Players start the game with a typical band of pilgrims, helping those hapless explorers to set up work stations, farms, and eventually graveyards as colonists die out. While you have control over certain elements like the construction of a mine or determining how far a naturalist explores the village’s immediate surroundings, most of your citizens will follow their own volition to seek out others and discuss their feelings which get displayed in Sims-style thought and speech bubbles and lengthy memory chains stored in a description field. If one of your citizens sees someone get shot, they’ll hold onto that and it’ll have an effect on their future actions too.
You might feel eager to progress your village into unknown territory. You could send the naturalist out only to discover an entire race of fish people, but if your population is scared of these strange beings the military will react for you and start a war. Slowing growing your population and reaching out to others allows trade and societal connections to flourish, though I didn’t see this during my hands-off preview time. David offered to let me play, but some elements like the UI were still early and Clockwork Empires is conceptually difficult enough to wrap your head around.
Watching the people go about their day was entertaining, especially when they fell asleep under work stations because I was too busy asking questions and David hadn’t constructed living quarters yet. Comparisons to Dwarf Fortress got thrown around early in our talk and I figured that spectating would give me a better understanding of the title. In the end, it did. I’d like to have seen the monstrous Quag’garoth appear, but if you’ve spent days and weeks growing your frontier freaks into a nice society you might want to ensure a benevolent, but destructive demon doesn’t rip the township apart.
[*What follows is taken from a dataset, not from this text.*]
0.0], [0.0, 0.0, 25.913]], "symbols": ["Hf", "S", "S", "Hf", "S", "S", "Hf", "S", "S", "Hf", "S", "S", "Hf", "S", "S", "Hf", "S", "S", "Hf", "S", "S", "Hf", "S", "S", "Hf", "S", "S", "Hf", "S", "S", "Hf", "S", "S", "Hf", "S", "S", "Hf", "S", "S", "Mo", "Mo", "Mo", "Mo", "Mo", "Mo", "Mo", "Mo", "Mo", "Mo", "Mo", "Mo", "Mo", "Mo", "Mo", "Mo", "Mo", "Mo", "Mo", "Mo", "Mo", "Mo", "Mo", "Mo", "Mo", "Mo", "Mo", "Mo", "Mo", "Mo", "Mo", "Mo", "Mo", "Mo", "Mo", "Mo", "Mo", "Mo", "Mo", "Mo", "Mo", "Mo", "Mo", "Mo", "Mo", "Mo", "Mo", "Mo", "Mo", "Mo", "Mo", "Mo", "Mo", "Mo", "Mo", "Mo", "Mo", "Mo", "Mo", "Mo", "Mo", "Mo", "Mo", "Mo", "Mo", "Mo", "Mo", "Mo", "Mo", "Mo", "Mo", "Mo", "Mo", "Mo", "Mo", "Mo", "Mo", "Mo", "Mo", "Mo", "Mo"], "positions_A": [[-15.735, -0.705, 17.235], [-15.889, 1.387, 18.589], [-13.853, 0.323, 15.768], [-17.572, 2.461, 16.917], [-17.607, 4.449, 18.444], [-15.405, 3.315, 15.659], [-19.352, 5.499, 16.95], [-19.274, 7.504, 18.625], [-17.412, 6.601, 15.534], [-13.905, 2.38, 17.447], [-14.101, 4.439, 18.898], [-12.062, 3.722, 16.187], [-15.775, 5.455, 17.106], [-15.797, 7.573, 18.665], [-13.685, 6.482, 16.182], [-17.554, 8.696, 17.254], [-17.544, 10.814, 18.64], [-15.733, 9.712, 15.783], [-12.097, 5.566, 17.963], [-12.065, 7.863, 18.918], [-10.485, 6.497, 16.201], [-13.946, 8.736, 17.466], [-13.813, 10.953, 18.608], [-12.392, 9.579, 15.684], [-15.706, 11.856, 17.249], [-15.624, 13.934, 18.674], [-13.953, 13.069, 15.539], [-8.414, 5.585, 17.499], [-8.494, 7.78, 18.676], [-6.7, 6.629, 15.808], [-10.357, 8.819, 17.142], [-10.276, 10.924, 18.44], [-8.576, 9.64, 15.533], [-12.038, 11.873, 16.94], [-11.989, 13.911, 18.45], [-10.282, 12.913, 15.373], [-13.786, 15.018, 17.156], [-13.76, 16.979, 18.93], [-12.089, 16.396, 15.711], [-2.488, 8.329, 14.114], [-5.468, 5.327, 14.108], [-1.189, 4.233, 14.01], [-8.52, 1.91, 14.257], [-4.385, 1.178, 14.293], [-0.047, 0.004, 14.007], [-7.077, -2.041, 14.281], [-6.573, 9.43, 14.112], [-9.674, 6.262, 14.0], [-10.907, 1.43, 13.237], [-4.847, 7.692, 13.187], [-9.659, -2.761, 13.252], [-7.859, 4.503, 13.257], [-3.598, 3.488, 13.24], [-8.48, -6.993, 13.212], [-6.664, 0.35, 13.088], [-2.47, -0.694, 13.246], [-5.47, -3.868, 13.232], [-10.294, 3.846, 12.312], [-4.239, 10.139, 12.312], [-9.083, -0.35, 12.312], [-7.266, 6.992, 12.312], [-3.028, 5.943, 12.312], [-7.872, -4.545, 12.312], [-6.055, 2.797, 12.312], [-1.817, 1.748, 12.312], [-4.844, -1.398, 12.312], [-6.055, -6.293, 11.411], [-9.083, -9.439, 11.411], [-8.478, 2.098, 11.411], [-3.028, -3.146, 11.411], [-2.422, 8.391, 11.411], [-7.266, -2.098, 11.411], [-5.45, 5.244, 11.411], [-1.211, 4.195, 11.411], [-4.239, 1.049, 11.411], [-5.45, -3.846, 10.427], [-8.478, -6.992, 10.427], [-7.872, 4.545, 10.427], [-2.422, -0.699, 10.427], [-10.9, 1.398, 10.427], [-6.661, 0.35, 10.427], [-4.844, 7.691, 10.427], [-9.689, -2.797, 10.427], [-3.633, 3.496, 10.427], [-4.844, -1.398, 9.54], [-7.872, -4.545, 9.54], [-7.266, 6.992, 9.54], [-1.817, 1.748, 9.54], [-10.294, 3.846, 9.54], [-6.055, 2.797, 9.54], [-4.239, 10.139, 9.54], [-9.083, -0.35, 9.54], [-3.028, 5.943, 9.54], [-4.239, 1.049, 8.511], [-7.266, -2.098, 8.511], [-3.028, -3.146, 8.511], [-1.211, 4.195, 8.511], [-6.055, -6.293, 8.511], [-5.45, 5.244, 8.511], [0.0, 0.0, 8.511], [-8.478, 2.098, 8.511], [-2.422, 8.391, 8.511], [-3.633, 3.496, 7.77], [-6.661, 0.35, 7.77], [-2.422, -0.699, 7.77], [-9.689, -2.797, 7.77], [-5.45, -3.846, 7.77], [-4.844, 7.691, 7.77], [-8.478, -6.992, 7.77], [-7.872, 4.545, 7.77], [-10.9, 1.398, 7.77], [-3.028, 5.943, 7.019], [-6.055, 2.797, 7.019], [-1.817, 1.748, 7.019], [-9.083, -0.35, 7.019], [-4.844, -1.398, 7.019], [-4.239, 10.139, 7.019], [-7.872, -4.545, 7.019], [-7.266, 6.992, 7.019], [-10.294, 3.846, 7.019]]}}, {"contact_thickness": "10 planes", "contact_strains": [-0.0178, -0.0178], "area_A2": 148.61, "weight": 0.5, "values": {"electron_barrier_eV": 0.348, "hole_barrier_eV": 1.705, "work_function_of_slab_underside_eV": 4.043, "vacuum_level_change_on_adding_sheet_eV": 0.983, "rigid_work_of_separation_J_per_m2": 2.193, "spacing_between_outer_planes_A": 1.65}, "largest_force_eV_per_A": 0.027, "structure_from_learned_potential": {"cell_A": [[-3.633, 12.586, 0.0], [-9.083, -9.439, 0.0], [0.0, 0.0, 26.848]], "symbols": ["Hf", "S", "S", "Hf", "S", "S", "Hf", "S", "S", "Hf", "S", "S", "Hf", "S", "S", "Hf", "S", "S", "Hf", "S", "S", "Hf", "S", "S", "Hf", "S", "S", "Hf", "S", "S", "Hf", "S", "S", "Hf", "S", "S", "Hf", "S", "S", "Mo", "Mo", "Mo", "Mo", "Mo", "Mo", "Mo", "Mo", "Mo", "Mo", "Mo", "Mo", "Mo", "Mo", "Mo", "Mo", "Mo", "Mo", "Mo", "Mo", "Mo", "Mo", "Mo", "Mo", "Mo", "Mo", "Mo", "Mo", "Mo", "Mo", "Mo", "Mo", "Mo", "Mo", "Mo", "Mo", "Mo", "Mo", "Mo", "Mo", "Mo", "Mo", "Mo", "Mo", "Mo", "Mo", "Mo", "Mo", "Mo", "Mo", "Mo", "Mo", "Mo", "Mo", "Mo", "Mo", "Mo", "Mo", "Mo", "Mo", "Mo", "Mo", "Mo", "Mo", "Mo", "Mo", "Mo", "Mo", "Mo", "Mo", "Mo", "Mo", "Mo", "Mo", "Mo", "Mo", "Mo", "Mo", "Mo", "Mo", "Mo", "Mo", "Mo", "Mo", "Mo", "Mo", "Mo", "Mo", "Mo", "Mo"], "positions_A": [[-18.23, -4.812, 18.109], [-18.157, -2.701, 19.396], [-16.454, -3.976, 16.47], [-19.976, -1.8, 17.897], [-19.838, 0.248, 19.422], [-18.15, -0.728, 16.372], [-21.648, 1.378, 18.17], [-21.636, 3.355, 19.848], [-19.979, 2.728, 16.646], [-16.307, -1.769, 17.897], [-16.424, 0.243, 19.413], [-14.22, -0.857, 16.6], [-18.15, 1.373, 17.92], [-18.088, 3.326, 19.578], [-16.193, 2.384, 16.478], [-19.92, 4.568, 18.395], [-20.01, 6.74, 19.618], [-18.186, 5.576, 16.757], [-14.572, 1.254, 18.114], [-14.594, 3.373, 19.623], [-12.52, 2.273, 17.078], [-16.343, 4.526, 18.195], [-16.334, 6.619, 19.626], [-14.526, 5.528, 16.742], [-18.138, 7.672, 18.18], [-18.29, 9.782, 19.554], [-16.297, 8.721, 16.735], [-10.888, 1.368, 18.837], [-10.855, 3.659, 19.819], [-9.269, 2.323, 17.095], [-12.766, 4.521, 18.369], [-12.609, 6.727, 19.558], [-11.161, 5.38, 16.602], [-14.517, 7.65, 18.184], [-14.406, 9.73, 19.636], [-12.738, 8.89, 16.481], [-16.302, 10.75, 18.364], [-16.515, 12.831, 19.819], [-14.461, 12.067, 17.091], [-2.464, 8.38, 14.881], [-5.368, 5.205, 14.986], [-1.288, 4.153, 14.994], [-8.447, 2.071, 14.874], [-4.231, 1.129, 14.982], [0.01, 0.053, 14.885], [-7.285, -2.272, 15.12], [-6.804, 9.535, 15.14], [-9.527, 6.367, 15.138], [-10.903, 1.399, 14.106], [-4.9, 7.709, 14.156], [-9.701, -2.785, 14.145], [-7.877, 4.532, 14.146], [-3.633, 3.496, 14.072], [-8.436, -6.949, 14.158], [-6.653, 0.296, 14.162], [-2.406, -0.698, 14.146], [-5.453, -3.842, 13.997], [-10.294, 3.846, 13.255], [-4.239, 10.139, 13.255], [-9.083, -0.35, 13.255], [-7.266, 6.992, 13.255], [-3.028, 5.943, 13.255], [-7.872, -4.545, 13.255], [-6.055, 2.797, 13.255], [-1.817, 1.748, 13.255], [-4.844, -1.398, 13.255], [-6.055, -6.293, 12.344], [-9.083, -9.439, 12.344], [-8.478, 2.098, 12.344], [-3.028, -3.146, 12.344], [-2.422, 8.391, 12.344], [-7.266, -2.098, 12.344], [-5.45, 5.244, 12.344], [-1.211, 4.195, 12.344], [-4.239, 1.049, 12.344], [-5.45, -3.846, 11.369], [-8.478, -6.992, 11.369], [-7.872, 4.545, 11.369], [-2.422, -0.699, 11.369], [-10.9, 1.398, 11.369], [-6.661, 0.35, 11.369], [-4.844, 7.691, 11.369], [-9.689, -2.797, 11.369], [-3.633, 3.496, 11.369], [-4.844, -1.398, 10.461], [-7.872, -4.545, 10.461], [-7.266, 6.992, 10.461], [-1.817, 1.748, 10.461], [-10.294, 3.846, 10.461], [-6.055, 2.797, 10.461], [-4.239, 10.139, 10.461], [-9.083, -0.35, 10.461], [-3.028, 5.943, 10.461], [-4.239, 1.049, 9.512], [-7.266, -2.098, 9.512], [-3.028, -3.146, 9.512], [-1.211, 4.195, 9.512], [-6.055, -6.293, 9.512], [-5.45, 5.244, 9.512], [0.0, 0.0, 9.512], [-8.478, 2.098, 9.512], [-2.422, 8.391, 9.512], [-3.633, 3.496, 8.505], [-6.661, 0.35, 8.505], [-2.422, -0.699, 8.505], [-9.689, -2.797, 8.505], [-5.45, -3.846, 8.505], [-4.844, 7.691, 8.505], [-8.478, -6.992, 8.505], [-7.872, 4.545, 8.505], [-10.9, 1.398, 8.505], [-3.028, 5.943, 7.724], [-6.055, 2.797, 7.724], [-1.817, 1.748, 7.724], [-9.083, -0.35, 7.724], [-4.844, -1.398, 7.724], [-4.239, 10.139, 7.724], [-7.872, -4.545, 7.724], [-7.266, 6.992, 7.724], [-10.294, 3.846, 7.724], [-2.422, 8.391, 7.0], [-5.45, 5.244, 7.0], [-1.211, 4.195, 7.0], [-8.478, 2.098, 7.0], [-4.239, 1.049, 7.0], [0.0, 0.0, 7.0], [-7.266, -2.098, 7.0], [-3.028, -3.146, 7.0], [-6.055, -6.293, 7.0]]}, "structure_after_dft": {"cell_A": [[-3.633, 12.586, 0.0], [-9.083, -9.439, 0.0], [0.0, 0.0, 26.848]], "symbols": ["Hf", "S", "S", "Hf", "S", "S", "Hf", "S", "S", "Hf", "S", "S", "Hf", "S", "S", "Hf", "S", "S", "Hf", "S", "S", "Hf", "S", "S", "Hf", "S", "S", "Hf", "S", "S", "Hf", "S", "S", "Hf", "S", "S", "Hf", "S", "S", "Mo", "Mo", "Mo", "Mo", "Mo", "Mo", "Mo", "Mo", "Mo", "Mo", "Mo", "Mo", "Mo", "Mo", "Mo", "Mo", "Mo", "Mo", "Mo", "Mo", "Mo", "Mo", "Mo", "Mo", "Mo", "Mo", "Mo", "Mo", "Mo", "Mo", "Mo", "Mo", "Mo", "Mo", "Mo", "Mo", "Mo", "Mo", "Mo", "Mo", "Mo", "Mo", "Mo", "Mo", "Mo", "Mo", "Mo", "Mo", "Mo", "Mo", "Mo", "Mo", "Mo", "Mo", "Mo", "Mo", "Mo", "Mo", "Mo", "Mo", "Mo", "Mo", "Mo", "Mo", "Mo", "Mo", "Mo", "Mo", "Mo", "Mo", "Mo", "Mo", "Mo", "Mo", "Mo", "Mo", "Mo", "Mo", "Mo", "Mo", "Mo", "Mo", "Mo", "Mo", "Mo", "Mo", "Mo", "Mo", "Mo", "Mo"], "positions_A": [[-18.232, -4.817, 18.059], [-18.158, -2.713, 19.362], [-16.446, -3.989, 16.457], [-19.922, -1.773, 17.859], [-19.87, 0.27, 19.371], [-18.165, -0.721, 16.297], [-21.664, 1.382, 18.077], [-21.642, 3.347, 19.835], [-19.975, 2.754, 16.624], [-16.369, -1.732, 17.841], [-16.414, 0.256, 19.365], [-14.217, -0.876, 16.585], [-18.162, 1.313, 17.868], [-18.081, 3.318, 19.539], [-16.208, 2.405, 16.458], [-19.933, 4.54, 18.393], [-20.008, 6.725, 19.594], [-18.197, 5.588, 16.721], [-14.577, 1.262, 18.038], [-14.592, 3.384, 19.585], [-12.496, 2.277, 17.084], [-16.35, 4.509, 18.181], [-16.341, 6.617, 19.581], [-14.545, 5.529, 16.699], [-18.159, 7.676, 18.169], [-18.314, 9.778, 19.509], [-16.289, 8.706, 16.695], [-10.893, 1.371, 18.862], [-10.864, 3.666, 19.819], [-9.287, 2.309, 17.099], [-12.748, 4.534, 18.361], [-12.615, 6.744, 19.521], [-11.177, 5.384, 16.598], [-14.513, 7.659, 18.179], [-14.423, 9.739, 19.594], [-12.75, 8.87, 16.463], [-16.333, 10.769, 18.357], [-16.528, 12.833, 19.809], [-14.49, 12.104, 17.092], [-2.468, 8.395, 14.899], [-5.367, 5.226, 15.008], [-1.276, 4.14, 15.009], [-8.46, 2.065, 14.896], [-4.25, 1.128, 15.004], [0.023, 0.038, 14.903], [-7.326, -2.288, 15.175], [-6.8, 9.584, 15.204], [-9.492, 6.335, 15.199], [-10.902, 1.398, 14.118], [-4.894, 7.702, 14.157], [-9.698, -2.77, 14.146], [-7.888, 4.522, 14.142], [-3.635, 3.497, 14.095], [-8.442, -6.958, 14.16], [-6.652, 0.303, 14.165], [-2.391, -0.705, 14.147], [-5.452, -3.845, 14.0], [-10.294, 3.846, 13.231], [-4.239, 10.139, 13.231], [-9.083, -0.35, 13.231], [-7.266, 6.992, 13.231], [-3.028, 5.943, 13.231], [-7.872, -4.545, 13.231], [-6.055, 2.797, 13.231], [-1.817, 1.748, 13.231], [-4.844, -1.398, 13.231], [-6.055, -6.293, 12.325], [-9.083, -9.439, 12.325], [-8.478, 2.098, 12.325], [-3.028, -3.146, 12.325], [-2.422, 8.391, 12.325], [-7.266, -2.098, 12.325], [-5.45, 5.244, 12.325], [-1.211, 4.195, 12.325], [-4.239, 1.049, 12.325], [-5.45, -3.846, 11.39], [-8.478, -6.992, 11.39], [-7.872, 4.545, 11.39], [-2.422, -0.699, 11.39], [-10.9, 1.398, 11.39], [-6.661, 0.35, 11.39], [-4.844, 7.691, 11.39], [-9.689, -2.797, 11.39], [-3.633, 3.496, 11.39], [-4.844, -1.398, 10.459], [-7.872, -4.545, 10.459], [-7.266, 6.992, 10.459], [-1.817, 1.748, 10.459], [-10.294, 3.846, 10.459], [-6.055, 2.797, 10.459], [-4.239, 10.139, 10.459], [-9.083, -0.35, 10.459], [-3.028, 5.943, 10.459], [-4.239, 1.049, 9.528], [-7.266, -2.098, 9.528], [-3.028, -3.146, 9.528], [-1.211, 4.195, 9.528], [-6.055, -6.293, 9.528], [-5.45, 5.244, 9.528], [0.0, 0.0, 9.528], [-8.478, 2.098, 9.528], [-2.422, 8.391, 9.528], [-3.633, 3.496, 8.56], [-6.661, 0.35, 8.56], [-2.422, -0.699, 8.56], [-9.689, -2.797, 8.56], [-5.45, -3.846, 8.56], [-4.844, 7.691, 8.56], [-8.478, -6.992, 8.56], [-7.872, 4.545, 8.56], [-10.9, 1.398, 8.56], [-3.028, 5.943, 7.763], [-6.055, 2.797, 7.763], [-1.817, 1.748, 7.763], [-9.083, -0.35, 7.763], [-4.844, -1.398, 7.763], [-4.239, 10.139, 7.763], [-7.872, -4.545, 7.763], [-7.266, 6.992, 7.763], [-10.294, 3.846, 7.763], [-2.422, 8.391, 7.012], [-5.45, 5.244, 7.012], [-1.211, 4.195, 7.012], [-8.478, 2.098, 7.012], [-4.239, 1.049, 7.012], [0.0, 0.0, 7.012], [-7.266, -2.098, 7.012], [-3.028, -3.146, 7.012], [-6.055, -6.293, 7.012]]}}],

Clockwork Empires presents itself as an experiment, but a successful town will likely require quite an investment of time and energy. You could hop on and click a few things, but playing the game seriously and watching for small hints as to what the population needs will take concentration or a friend. Something could go wrong at any moment, but even mistakes will result in entertaining and unexpected stories which you’ll want to share with other players or anyone willing to take the plunge on this unknown.
David related, for example, that opening a portal and appeasing Quag’garoth is totally possible so long as you’ve collected enough bone meal for the monster to eat. You’ll have had to gather all that in the middle of town to present it like an offering to boot. All in all, Clockwork Empires seems exceedingly ambitious for the team at Gaslamp but they’re likely nerdy enough to pull it off. I didn’t see multiplayer in action either, but David said that you can actually give artifacts to rival citizens to attract Quag’garoth to other towns too.
Maybe it’d be better to bury the damn thing! With great power, comes great responsibility after all (that’s Voltaire, not Spider-Man by the way). While I normally look to the GDC Play area for an indie game to champion for the rest of the year, Clockwork Empires did the trick. Even if the thought of Victorian-era colony rearing sounds more painful than reading another Bronte novel, give the game a chance before you say the concept turns you off faster than Mr. Mason and his lawyer.